Quick's failure to obtain authorization from the Fifth Circuit under 28 U.S.C. § 2244(b)(3) deprives the Court of jurisdiction to consider the current habeas application. See, e.g., Leal Garcia, 573 F.3d at 219 ("AEDPA requires a prisoner to obtain authorization from the federal appellate court in his circuit before he may file a 'second or successive' petition for relief in federal district court. Without such authorization, the otherwise-cognizant district court has no jurisdiction to entertain a successive § 2254 petition." (footnotes omitted)).

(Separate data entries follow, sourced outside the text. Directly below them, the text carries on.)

Calculated properties

crystal & space group & case & theory & remark & result \\
\hline
Cd4TeS3 & R3m & - & HSE06 + spin-orbit coupling & - & undoped Seebeck coefficient at 300 K -218 uV/K; undoped Seebeck coefficient at 600 K -136 uV/K; undoped Seebeck coefficient at 900 K -114 uV/K \\
PdMgBi$_{2}$O$_{6}$ & No. 14 & evaluated at temperature T = 300 K & r2SCAN & - & frequency at 50% cumulative lattice thermal conductivity for 100 nm grains 51 cm-1; frequency at 90% cumulative lattice thermal conductivity for 100 nm grains 219 cm-1 \\
Li$_{2}$SiO$_{3}$ & No. 36 & evaluated at temperature T = 600 K & r2SCAN & - & percentage ratio of third-order to harmonic forces under classical thermal sampling 22; percent of heat-carrying phonon scattering due to four-phonon processes 13; 100 × κ$_{C}$/(κ$_{P}$ + κ$_{C}$) 13 \\
TaKB$_{2}$O$_{6}$ & No. 31 & - & r2SCAN & has imaginary modes & maximum polar LO phonon wavenumber 1536 cm-1 \\
2H-MoS$_{2}$ & No. 194 & conduction electrons & r²SCAN + spin-orbit coupling & The undoped crystal's own electrons and holes change the coefficient by 10 μV/K or more up to 10¹⁸ per cm³ at 900 K, and the second set's often at heavier doping and lower temperature too. Those values hang on the gap, and on giving electrons and holes the same relaxation time. r2SCAN usually makes a gap too narrow. HSE06 gives these bands a gap of 1.42 eV & thermoelectric power (TEP) at 300 K with doping of 1e+18 per cubic centimetre -633 uV/K; thermoelectric power (TEP) at 300 K with doping of 1e+19 per cubic centimetre -435 uV/K; thermoelectric power (TEP) at 300 K with doping of 1e+20 per cubic centimetre -242 uV/K; thermoelectric power (TEP) at 300 K with doping of 1e+21 per cubic centimetre -87 uV/K \\
SrZnOTe & P63mc & - & r2SCAN & - & one-dimensional r.m.s. amplitude of vibration of strontium atoms at 0 K 0.043 Å; one-dimensional r.m.s. amplitude of vibration of zinc atoms at 0 K 0.048 Å; one-dimensional r.m.s. amplitude of vibration of oxygen atoms at 0 K 0.061 Å; one-dimensional r.m.s. amplitude of vibration of tellurium atoms at 0 K 0.039 Å \\
TaSr$_{3}$P$_{3}$O & No. 62 & - & r²SCAN+rVV10 & - & average on-site harmonic force constant for strontium 85 N/m; average on-site harmonic force constant for tantalum 447 N/m; average on-site harmonic force constant for phosphorus 133 N/m; average on-site harmonic force constant for oxygen 207 N/m \\
beta-zinc tetraborate & - & 300 K & r2SCAN & - & percentage ratio of third-order to harmonic forces under classical thermal sampling 10; percent of heat-carrying phonon scattering due to four-phonon processes 3; 100 × κ$_{C}$/(κ$_{P}$ + κ$_{C}$) 2 \\
Ag2MgGeO4 & I-4 & - & r2SCAN & - & electron Fröhlich parameter α$_{e}$ 1.52; e⁻ polaron binding energy 63 meV; electron polaron mass 0.41 mₑ; Frohlich coupling strength for holes 5.74; averaged LO-phonon energy E$_{LO}$ 41 meV \\
ZnSrO$_{2}$ & No. 152 & - & r2SCAN & - & highest linear electro-optical (Pockels) coefficient 3.09 pm/V; maximum electro-optic figure of merit n³r 21.4 pm/V; maximum n³r/ε with ε along the applied field 1.41 pm/V \\
KAg$_3$Mn(CN)$_6$ & P312, No. 149 & - & r2SCAN & - & root mean square atomic displacement (K, ∥ c, 298 K) 0.193 Å; rms thermal displacement of K atoms normal to the c axis at 298 K 0.181 Å; root mean square atomic displacement (Ag, ∥ c, 298 K) 0.165 Å; rms thermal displacement of Ag atoms normal to the c axis at 298 K 0.234 Å; root mean square atomic displacement (Mn, ∥ c, 298 K) 0.107 Å; rms thermal displacement of Mn atoms normal to the c axis at 298 K 0.157 Å \\
In$_{5}$AuS$_{8}$ & No. 216 & - & r²SCAN + spin-orbit coupling & The undoped crystal's own electrons and holes change the coefficient by 10 μV/K or more up to 10²⁰ per cm³ at 300 K, up to 10²⁰ at 600 K and up to 10²¹ at 900 K, and the second set's often at heavier doping and lower temperature too. Those values, of which some even have their sign reversed, hang on the gap, and on giving electrons and holes the same relaxation time. r2SCAN usually makes a gap too narrow. HSE06 gives these bands a gap of 0.56 eV & undoped Seebeck coefficient at 300 K -104 uV/K; undoped Seebeck coefficient at 600 K -82 uV/K; undoped Seebeck coefficient at 900 K -79 uV/K \\
3R-MoSeS & - & holes & HSE06 + spin-orbit coupling & - & thermoelectric power (TEP) at 300 K with doping of 1e+18 per cubic centimetre 459 uV/K; thermoelectric power (TEP) at 300 K with doping of 1e+19 per cubic centimetre 264 uV/K; thermoelectric power (TEP) at 300 K with doping of 1e+20 per cubic centimetre 99 uV/K; thermoelectric power (TEP) at 300 K with doping of 1e+21 per cubic centimetre 27 uV/K \\
CuFeSb & No. 129 & - & r2SCAN & without LO-TO splitting & maximum zone-center phonon frequency (no LO-TO splitting) 243 cm-1 \\
Ge$_{2}$TeS$_{2}$ & No. 9 & evaluated at temperature T = 600 K & r²SCAN+rVV10 & - & percentage ratio of third-order to harmonic forces under classical thermal sampling 25; percent of heat-carrying phonon scattering due to four-phonon processes 34; 100 × κ$_{C}$/(κ$_{P}$ + κ$_{C}$) 38 \\
CaCrP2O7 & P-1 & - & HSE06 & - & optical permittivity ε$_{opt}$ 2.79; refractive index n 1.67; birefringence 0.029; electronic zero-frequency reflectivity R(0) 0.063; electronic polarizability 11.9 Å³ per formula unit \\
NpBa$_{3}$F$_{10}$ & No. 63 & - & r2SCAN & - & net spin moment 0.21 μ_B/atom \\
Ga$_{4}$GeS$_{7}$ & No. 7 & - & r2SCAN & without LO-TO splitting & maximum zone-center phonon frequency (no LO-TO splitting) 411 cm-1 \\
AlCu$_{2}$BiSe$_{4}$ & No. 121 & - & r²SCAN and r²SCAN+rVV10 & - & highest linear electro-optical (Pockels) coefficient 3.05 pm/V; maximum electro-optic figure of merit n³r 88.9 pm/V; maximum n³r/ε with ε along the applied field 6.13 pm/V \\
SrGa4 & I4/mmm & - & r2SCAN & - & energy below which phonons contribute half of the electrical resistivity at 77 K 8.8 meV \\
ScKH$_{2}$As$_{2}$O$_{8}$ & No. 15 & conduction electrons & r²SCAN + spin-orbit coupling & - & thermoelectric power (TEP) at 300 K with doping of 1e+18 per cubic centimetre -423 uV/K; thermoelectric power (TEP) at 300 K with doping of 1e+19 per cubic centimetre -231 uV/K; thermoelectric power (TEP) at 300 K with doping of 1e+20 per cubic centimetre -79 uV/K; thermoelectric power (TEP) at 300 K with doping of 1e+21 per cubic centimetre -20 uV/K \\
Mg$_{2}$Cs$_{3}$Cl$_{7}$ & No. 139 & - & HSE06 & - & optical permittivity ε$_{opt}$ 2.71; refractive index n 1.65; birefringence 0.011; electronic zero-frequency reflectivity R(0) 0.060; electronic polarizability 29.6 Å³ per formula unit \\
CuMoO4 & Cmcm & - & r2SCAN & without LO-TO splitting & maximum zone-center phonon frequency (no LO-TO splitting) 970 cm-1 \\
SnZn$_{2}$S$_{4}$ & No. 121 & evaluated at temperature T = 600 K & r2SCAN & - & frequency ω at which the normalized cumulative κ$_{L}$ reaches 50% 41 cm-1; frequency ω at which the normalized cumulative κ$_{L}$ reaches 90% 80 cm-1 \\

Calculated properties

the reaction CoCl2* + BH2* → CoCl* + BH2Cl* on Co(0001) was studied in harmonic transition-state theory on optB88-vdW//rev-vdW-DF2 (remark: the same calculation in rev-vdW-DF2 missed its lab check on barriers; the saddle is only one stage's, and another may be higher; DFT didn't follow the whole path), where its log10 of the forward rate coefficient in s⁻¹ per surface site at 200 °C, for unit coverages of the reactants equals 6.2, its log10 of the forward rate coefficient in s⁻¹ per surface site at 300 °C, for unit coverages of the reactants equals 7.3, its log10 of the forward rate coefficient in s⁻¹ per surface site at 400 °C, for unit coverages of the reactants equals 8.0 and its log10(k_rev/s⁻¹) at 300 °C, per site at unit coverages equals 10.9.
the reaction Ir(CH₂CHCH₂)(CH₂CCH₂)* → Ir(CH₂CHCH₂)* + CH₂CCH₂* on Si-terminated IrSi(011) (axes b < a < c) was studied in harmonic transition-state theory on rev-vdW-DF2 (remark: this method missed its lab check on barriers), where its decadic logarithm of the forward rate coefficient in s⁻¹ at 200 °C equals 4.2, its decadic logarithm of the forward rate coefficient in s⁻¹ at 300 °C equals 5.8, its decadic logarithm of the forward rate coefficient in s⁻¹ at 400 °C equals 6.8 and its log10(k_rev/s⁻¹) at 300 °C, per site at unit coverages equals 7.9.
Within harmonic transition-state theory on optB88-vdW//rev-vdW-DF2, Ta(C₂H₅)I₄* dissociation to TaI₄* + C₂H₅* on Al₃Ta(110)-Al (remark: the same calculation in rev-vdW-DF2 missed its lab check on barriers) is found to have a decadic logarithm of the forward rate coefficient in s⁻¹ at 200 °C of 9.8, a decadic logarithm of the forward rate coefficient in s⁻¹ at 300 °C of 10.3, a decadic logarithm of the forward rate coefficient in s⁻¹ at 400 °C of 10.7 and a log10(k_rev/s⁻¹) at 300 °C, per site at unit coverages of 0.0.
the formation of TiCpCl2* and Al(CH₃)₂Cl* from TiCpCl3* and Al(CH₃)₂* on the Al-terminated γ-TiAl(110) slab was studied in harmonic transition-state theory on RPBE//rev-vdW-DF2 (remark: may include the slab's own magnetism; only an estimate, as no saddle converged), where its log10 of the forward rate coefficient in s⁻¹ per surface site at 200 °C, for unit coverages of the reactants equals 7.3, its log10 of the forward rate coefficient in s⁻¹ per surface site at 300 °C, for unit coverages of the reactants equals 7.9, its log10 of the forward rate coefficient in s⁻¹ per surface site at 400 °C, for unit coverages of the reactants equals 8.3 and its log10(k_rev/s⁻¹) at 300 °C, per site at unit coverages equals 4.0.
the reaction CH4* → CH3* + H* on Ru(10-11) was studied in harmonic transition-state theory on rev-vdW-DF2 (remark: this method missed its lab check on barriers), where its decadic logarithm of the forward rate coefficient in s⁻¹ at 200 °C equals 6.9, its decadic logarithm of the forward rate coefficient in s⁻¹ at 300 °C equals 7.7, its decadic logarithm of the forward rate coefficient in s⁻¹ at 400 °C equals 8.3, its log10(k_rev/s⁻¹) at 300 °C, per site at unit coverages equals 2.9 and its log₁₀ of the surface reaction probability per collision from the gas phase at 300 °C equals -4.0.
Within harmonic transition-state theory on rev-vdW-DF2, Al(Me-amd)Cl* → AlCl* + Me-amd* on the Al/Co-terminated CoAl(110) surface (Me-amd: N,N'-dimethylacetamidinate) (remark: this method missed its lab check on barriers) is found to have a decadic logarithm of the forward rate coefficient in s⁻¹ at 200 °C of 8.5, a decadic logarithm of the forward rate coefficient in s⁻¹ at 300 °C of 8.8, a decadic logarithm of the forward rate coefficient in s⁻¹ at 400 °C of 9.0 and a log10(k_rev/s⁻¹) at 300 °C, per site at unit coverages of 9.7.
SiClOCH(CH₃)₂_ad → SiOCH(CH₃)₂_ad + Cl_ad on TiSi₂(021) (C49 phase, Si termination, axes b > c > a) was studied in harmonic transition-state theory on RPBE//rev-vdW-DF2 (remark: the surface itself rearranges; the barrier may be too low, as DFT didn't follow the whole path), where its decadic logarithm of the forward rate coefficient in s⁻¹ at 200 °C equals 7.5, its decadic logarithm of the forward rate coefficient in s⁻¹ at 300 °C equals 8.3, its decadic logarithm of the forward rate coefficient in s⁻¹ at 400 °C equals 9.0 and its log10(k_rev/s⁻¹) at 300 °C, per site at unit coverages equals 3.9.
the reaction IrO(EtCp)* → IrO* + (EtCp)* on Ir(111) was studied in harmonic transition-state theory on optB88-vdW//rev-vdW-DF2 (remark: the same calculation in rev-vdW-DF2 missed its lab check on barriers; a much lower path may exist; DFT didn't follow the whole path), where its decadic logarithm of the forward rate coefficient in s⁻¹ at 200 °C equals 1.3, its decadic logarithm of the forward rate coefficient in s⁻¹ at 300 °C equals 3.3, its decadic logarithm of the forward rate coefficient in s⁻¹ at 400 °C equals 4.7 and its log10(k_rev/s⁻¹) at 300 °C, per site at unit coverages equals -2.0.
the surface reaction HF(ads) → F(ads) + H(ads) on Si-terminated CoSi₂(111) was studied in harmonic transition-state theory on optB88-vdW//rev-vdW-DF2 (remark: the same calculation in rev-vdW-DF2 missed its lab check on barriers), where its decadic logarithm of the forward rate coefficient in s⁻¹ at 200 °C equals 9.2, its decadic logarithm of the forward rate coefficient in s⁻¹ at 300 °C equals 9.6, its decadic logarithm of the forward rate coefficient in s⁻¹ at 400 °C equals 9.9, its log10(k_rev/s⁻¹) at 300 °C, per site at unit coverages equals -0.1 and its log₁₀ of the surface reaction probability per collision from the gas phase at 300 °C equals -2.3.
scission of surface-bound CH₂OH into surface-bound CH₂ and OH on Mo(111) was studied in harmonic transition-state theory on RPBE//rev-vdW-DF2, where its decadic logarithm of the forward rate coefficient in s⁻¹ at 200 °C equals 10.2, its decadic logarithm of the forward rate coefficient in s⁻¹ at 300 °C equals 10.8, its decadic logarithm of the forward rate coefficient in s⁻¹ at 400 °C equals 11.2 and its log10(k_rev/s⁻¹) at 300 °C, per site at unit coverages equals -1.7.
CH₂C(C)CH₂* → CH₂CC* + CH₂* on the N-terminated ε-TaN(10-11) surface was studied in harmonic transition-state theory on optB88-vdW//rev-vdW-DF2 (remark: the same calculation in rev-vdW-DF2 missed its lab check on barriers), where its decadic logarithm of the forward rate coefficient in s⁻¹ at 200 °C equals -0.8, its decadic logarithm of the forward rate coefficient in s⁻¹ at 300 °C equals 1.7, its decadic logarithm of the forward rate coefficient in s⁻¹ at 400 °C equals 3.5 and its log10(k_rev/s⁻¹) at 300 °C, per site at unit coverages equals -6.7.
Within harmonic transition-state theory on r²SCAN+rVV10//rev-vdW-DF2, the reaction NH₃* + O* → NH₂* + OH* on the Ni(111) surface (remark: the same calculation in rev-vdW-DF2 missed its lab check on barriers; a lower minimum lies just before the saddle) is found to have a log10 of the forward rate coefficient in s⁻¹ per surface site at 200 °C, for unit coverages of the reactants of 5.3, a log10 of the forward rate coefficient in s⁻¹ per surface site at 300 °C, for unit coverages of the reactants of 6.7 and a log10 of the forward rate coefficient in s⁻¹ per surface site at 400 °C, for unit coverages of the reactants of 7.6.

Computed values

aqueous cleavage of the Si-H bond of Si(BH3⁻)(SiH3)(OH)-H (a cluster model of silicon with boron) by HF, 3 extra explicit H2O, [etchant] = 1 M, associative pathway / r2SCAN-D4/SMD//B3LYP-D4 (remark: this method missed its lab check) / Gibbs energy of the reactant complex relative to the separated reactants (25 °C): 17.0 kJ/mol / Gibbs energy of the first transition state relative to the separated reactants (Si-F forms and H transfer, 25 °C): 89.6 kJ/mol / Gibbs energy of the intermediate relative to the separated reactants (adduct, 25 °C): 85.9 kJ/mol / Gibbs energy of the second transition state relative to the separated reactants (Si-H breaks and 3 H transfers, 25 °C): 94.6 kJ/mol / Gibbs energy of the product complex relative to the separated reactants (25 °C): -80.5 kJ/mol
iridium, diffusion of the Mo_Ir-v_Ir complex, path: the lowest for long-range travel / DFT (r2SCAN) (remark: a rival form or path lies close; the same calculation in PBEsol missed its lab check) / migration volume (positive if pressure raises the barrier): 3.3 Å³ / slope of the migration barrier with tensile biaxial strain in the (111) plane (minimum over orientations): -116 meV/% / slope of the migration barrier with tensile biaxial strain in the (111) plane (maximum over orientations): -114 meV/% / slope of the migration barrier with tensile strain under uniaxial stress along [100] (minimum over orientations): -167 meV/% / slope of the migration barrier with tensile strain under uniaxial stress along [100] (maximum over orientations): 33 meV/%
monoclinic (P21/c) ZrO2 with Yb on 18.8% of the cation sites and compensating vacancies on 4.69% of the O sites, stress-free, one quasi-random Zr26Yb6O61 cell / HSE06 on r2SCAN+rVV10 geometries (remark: not checked against measurements; the monoclinic phase is strongly distorted; 4f levels left out) / calculated band gap (counting any defect levels): 5.27 eV
reaction Ru(tmm)* → Ru* + tmm* on Ru(10-15), tmm: trimethylenemethane / r2SCAN+rVV10//rev-vdW-DF2 (remark: the same calculation in rev-vdW-DF2 missed its lab check; the saddle is mainly another motion than the bond's breaking) / activation barrier from the adsorbed reactant: 0.42 eV
clean anatase TiO2 (101) slab, etch step CF4(g) → CF3 (on 1 O) + F (on 1 Ti) (CF4 breaking its C-F bond), surface unit cell of 1.16 nm² / r2SCAN+rVV10 / F-C distance at the transition state (a bond that the reaction breaks): 2.01 Å / lower bound on the transition state's imaginary frequency: 362 cm-1
bare Au(111), ordered monolayer of the thiol C12H26S (R-SH → RS* + ½ H2, R = dodecyl), 4.58 molecules per nm², 1 per cell / BEEF-vdW on rev-vdW-DF2 geometries (remark: not checked against measurements; without the herringbone reconstruction) / work function of the uncoated surface: 5.34 eV
a-InGaZnO4 (low density, 5.53 g/cc), In atom (bonded to 5 O; 3.84 Å from the defect) at interstitial H (charge -1; as a hydroxyl; nearest metals Zn at 2.4 Å, Zn at 2.5 Å, Zn at 2.6 Å, In at 3.3 Å and Ga at 3.4 Å) / DFT (r2SCAN) (remark: not checked against measurements; a learned potential made the glass; it may ionize in a larger cell; metals trap two of the electrons, and in HSE06 such forms are almost never as stable as charge +1; includes a lasting rearrangement of the glass; without the cell's charged background, about 0.2 eV higher per unit of positive charge; with the core hole its sign may differ) / initial-state In 1s binding-energy shift (relative to its element's mean in the defect-free film): -0.52 eV / initial-state In 1s binding-energy shift (relative to the same atom without the defect): -0.18 eV
Si dangling bond (backed by two Ge and one O) with added SH near the interface of HfO2/SiO2 on Si0.75Ge0.25(001) strained to Si, Si0.75Ge0.25 side of interface 4, the lower (001) face of Si0.75Ge0.25 against SiO2, 0.4 Å in / hybrid DFT (HSE06) (remark: one site in one model; the site was built around H, so may be tight; a lower structure may be missing; not checked against measurements) / passivation reaction energy (negative if exothermic) exchanging atoms with orthorhombic S8 and H2 molecules (Fermi level at mid-gap of Si0.75Ge0.25): -2.11 eV / passivation reaction energy (negative if exothermic) from H2S, releasing 1/2 H2 (Fermi level at mid-gap of Si0.75Ge0.25): -1.68 eV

With band alignment in G0W0 (on r2SCAN's bands), we obtain for the (001) surface of TlBi(AsO₄)₂ in I4̄ a G0W0 ionization potential of the most stable surface of 8.62 eV and a G0W0 electron affinity of 5.64 eV.
With PBEsol, we obtain for Ca₂SmNi₂ intermetallic in C2/m (remark: 4f moments left out) a magnetic moment per atom of 0.00 Bohr magnetons per atom.
Calculations on lithium-doped ZnO with a dopant concentration of 10^20 cm⁻³, grown at 1300 °C with anion share 1 and a hydrogen partial pressure of 10^−0.5 bar with HSE (33% exact exchange) with charged-cell correction (remark: hydrogen from H2 or its compound with the anion, whichever gives it the lower chemical potential) yield an EA − EV of 0.499 eV.
With our DFT code (rVV10), we obtain for Mg-ZIF (2-Br, 4-F, 5-F) a zero-frequency dielectric constant of 2.18, a density ρ of 1.50 g/cm3 and a diameter of the largest included sphere (Di) of 10.4 Å.
With band-to-band tunnelling in the simulated diode, from HSE06-matched PBE bands, we obtain for 0.5-µm-thick AlGaAs₂ doped at 5×10¹⁶ cm⁻³ a log₁₀ of the tunnelling current density Jt at the breakdown voltage of -16.6 A/cm².
With RPBE, we obtain for the (001) surface of Fe₂PdCuSb₂ (iron palladium copper antimonide) in Pmma a hydrogen adsorption energy calculated with the RPBE functional of 0.66 eV, a RPBE adsorption energy of CO of -0.37 eV and a H adsorption energy minus CO adsorption energy (RPBE) of 1.04 eV.
Calculations on Ni₃GaBi₂ intermetallic in R3̄m with r²SCAN yield a computed band gap Eg of 0.00 eV.
Calculations on the (103) surface of BaNi2Si2 in I4/mmm (no spin) with r²SCAN yield an E_surf of 0.82 J/m².
Calculations on the (213̄1) surface of PrMgGa intermetallic in P6̄2m with r²SCAN yield an E_surf of 1.12 J/m².
With VASP (PBEsol), we obtain for CdTe grown at 1000 °C with anion share 1, incorporating 50% ZnTe and 10^20.7 lithium atoms per cm³ (remark: in holes, at the solubility limit) a log10 of the doping limit in cm⁻³ of 20.35.
Calculations on PbZn4Cl12 in P312 with rev-vdW-DF2 yield a magnetic moment per atom of 0.00 Bohr magnetons per atom.
With VASP (PBEsol with hybrid band edges), we obtain for a crystal of CuScO₂ grown at anion share 0.55, copper share 1 and a temperature of 475 °C, with magnesium doping of 10^17.5 per cm³ an EA − EV of 0.256 eV.
Calculations on brucite MDH in P3̄m1 with r2SCAN+rVV10 yield a magnetic moment per atom of 0.00 Bohr magnetons per atom.
With our DFT code (PBEsol), we obtain for Si: silicon with 2 Si added, structure 58fc91 a net change in energy since the start of -0.69 eV.
Calculations on LaAlF₆ (lanthanum aluminum fluoride) in C2/m with r2SCAN+rVV10 yield an E_form of -4.09 eV per atom.
Calculations on the (10-14) surface of SrTaN2 in R-3m with PBE yield a workfunction of 1.72 eV.
Calculations on the (112̄0) surface of AgAlSeS in P3m1 with r2SCAN+rVV10 yield an E_surf of 0.55 J/m².
Calculations on the (0001) surface of SrPt₃ intermetallic in R3̄m with r²SCAN yield a workfunction of 2.64 eV.
Calculations on Ca₃Au₄ intermetallic in R3̄ with PBE yield an E_form of -0.79 eV per atom.
With PBEsol, we obtain for NaGdS₂ (sodium gadolinium sulfide) in R3̄m a largest atomic magnetic moment of 6.88 μ_B, a magnetic polarization J of 0.00 T and a ferromagnetic stabilization energy relative to the lowest competing magnetic order of -6 meV per magnetic atom. Experiment gives it a saturation moment per atom of 1.8 μB (powder, 0.5 K, SQUID magnetometry).
Calculations on the (0001) surface of NiSi₃As in P3̄m1 (no spin) with r²SCAN yield a workfunction of 5.22 eV.
Calculations on Fe₂AsS₃ in Pm with r²SCAN yield an E_form of -0.41 eV per atom.
Calculations on Sr3PO4N in Cc with an estimate of Eu²⁺'s light (r2SCAN+U ΔSCF and a learned potential's force constants) yield an estimated Eu²⁺ Stokes shift of 0.28 eV and a predicted full width at half maximum of Eu²⁺ emission at 300 K of 217 meV.
Calculations on BaNi₄Ge (barium nickel germanide) in Cmmm with r²SCAN yield a magnetic moment per atom of 0.00 Bohr magnetons per atom.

And, given Quick's history of filing petitions aimed at this conviction, "a dismissal without prejudice appears more efficient and better serves the interests of justice than a transfer in this instance." United States v. King, Nos. 3:97-cr-0083-D-01 & 3:03-cv-1524-D, 2003 WL 21663712, at *1 (N.D. Tex. July 11, 2003), rec. adopted, 3:03-cv-1524-D, Dkt. No. 7 (N.D. Tex. July 28, 2003).
Recommendation
The Court should dismiss Petitioner Steven Wayne Quick's pro se application for writ of habeas corpus under 28 U.S.C. § 2254 without prejudice to his right to file, under 28 U.S.C. § 2244(b)(3), a motion for authorization to file a successive Section 2254 application in the United States Court of Appeals for the Fifth Circuit.
A copy of these findings, conclusions, and recommendation shall be served on all parties in the manner provided by law. Any party who objects to any part of these findings, conclusions, and recommendation must file specific written objections within 14 days after being served with a copy. See 28 U.S.C. § 636(b)(1); FED. R. CIV. P. 72(b). In order to be specific, an objection must identify the specific finding or recommendation to which objection is made, state the basis for the objection, and specify the place in the magistrate judge's findings, conclusions, and recommendation where the disputed determination is found. An objection that merely incorporates by reference or refers to the briefing before the magistrate judge is not specific. Failure to file specific written objections will bar the aggrieved party from appealing the factual findings and legal conclusions of the magistrate judge that are accepted or adopted by the district court, except upon grounds of plain error. See Douglass v. United Servs. Auto. Ass'n, 79 F.3d 1415, 1417 (5th Cir. 1996).
DATED: August 20, 2019
/s/_________
DAVID L. HORAN
UNITED STATES MAGISTRATE JUDGE
See also Ramos v. Davis, 653 F. App'x 359, 364 (5th Cir. 2016) (per curiam) ("Where a petitioner seeks 'to add a new ground for relief'' that was or could have been raised in an earlier federal habeas application" - including a claim of actual innocence - a court "must treat it as a second or successive habeas petition." (quoting Williams v. Thaler, 602 F.3d 291, 305 (5th Cir. 2010) (citing, in turn, Gonzalez v. Crosby, 545 U.S. 524, 532 (2005)))); Blackman v. Stephens, No. 3:13-cv-2073-P-BN, 2015 WL 694953, at *6 (N.D. Tex. Feb. 18, 2015) ("Petitioner's claims raised in her third federal habeas application attack purported defects that existed or claims that were ripe at the time of the prior applications even though Petitioner claims that the evidence to support and identify those claims was not previously discovered or discoverable." (citing Leal Garcia, 573 F.3d at 221-22)).